**EXTRACT PROVIDED:**
#####

Start Unit in the foreground. The following assumes that the Unit binary is installed into a directory defined in your PATH:

sudo unitd --no-daemon

Discussion

The service manager used to start the Unit daemon depends on the type of system it’s running on. Each service manager has its own syntax for starting and stopping services. The service managers will start Unit as a daemon. An example of starting Unit in the foreground is also shown. This can be useful for testing or when running Unit in a Docker container.

4.2 Applying Configuration

Problem

You need to alter the NGINX Unit configuration through the control interface.

Solution

For this section, it’s important to understand that the Unit configuration is represented as a single JSON object. Portions of the object can be interacted with in a RESTful manner. The following are examples of working with specific application and listener objects, and then with the Unit config as a whole.

#####

**TASK PROMPT:** According to the passage on NGINX Unit, as what is the Unit configuration represented?

**DATA RECORDS:**
#####

Calculated properties

Q: What does DFT-PBEsol give for AlGa<sub>3</sub>PSb<sub>3</sub> (P3m1, no. 156)?
A: The lowest zone-centre optic mode frequency (negative when imaginary) is 35.45 cm⁻¹.

Task: estimate the DFT-PBEsol result for the potassium silver rhenium chloride KAgReCl<sub>6</sub> (P312, no. 149).
Answer: maximum local spin moment 2.089 Bohr magnetons

As measured, YF3 (Pnma) has a volume of 11.96 Å³/atom (diffraction).
Task: estimate the DFT-PBEsol result for the yttrium fluoride YF<sub>3</sub> (Pm-3m, no. 221).
Answer: mean atomic volume 20.3 Å^3/atom

Task: estimate the DFT (r2SCAN) result for the neutral carbon interstitial in Ru-Co compound Ru<sub>3</sub>Co (P-6m2, no. 187) (cell size N<sub>atoms</sub> = 36) (remark: doubtful).
Answer: total spin magnetic moment of the cell 13.42 Bohr magnetons

Q: What does DFT (r2SCAN) give for a neutral Al vacancy in MgAg6Al (P4/mmm) (32-atom cell)?
A: The electronic DOS in a window of about ±0.4 eV centered on the Fermi energy is 0.281 states/eV per atom.

Q: What does DFT (r2SCAN) give for the (101) surface of barium strontium iron oxide BaSr<sub>2</sub>Fe<sub>2</sub>O<sub>6</sub> (I4/mmm, no. 139) (7.6 Å slab) (remark: not the ground state)?
A: The magnetic moment per atom is 0.91 μB/atom.

Q: What does HSE12s give for the (100) surface of nickel zinc arsenide Ni<sub>5</sub>Zn<sub>2</sub>As (I4/mmm, no. 139) (9.0 Å slab)?
A: The calculated E<sub>gap</sub> is 0.00 eV.

Q: What does r2SCAN+rVV10 give for Cd substituting for Sn (next to 3 Au and 1 Sb) in Au2Sn2Sb (Cmc21) (1 in 12) (remark: doubtful: it includes the strain energy of another functional's geometry)?
A: The substitution energy E<sub>sub</sub> is -0.17 eV.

#####

**RESPONSE BOX:** A single JSON object.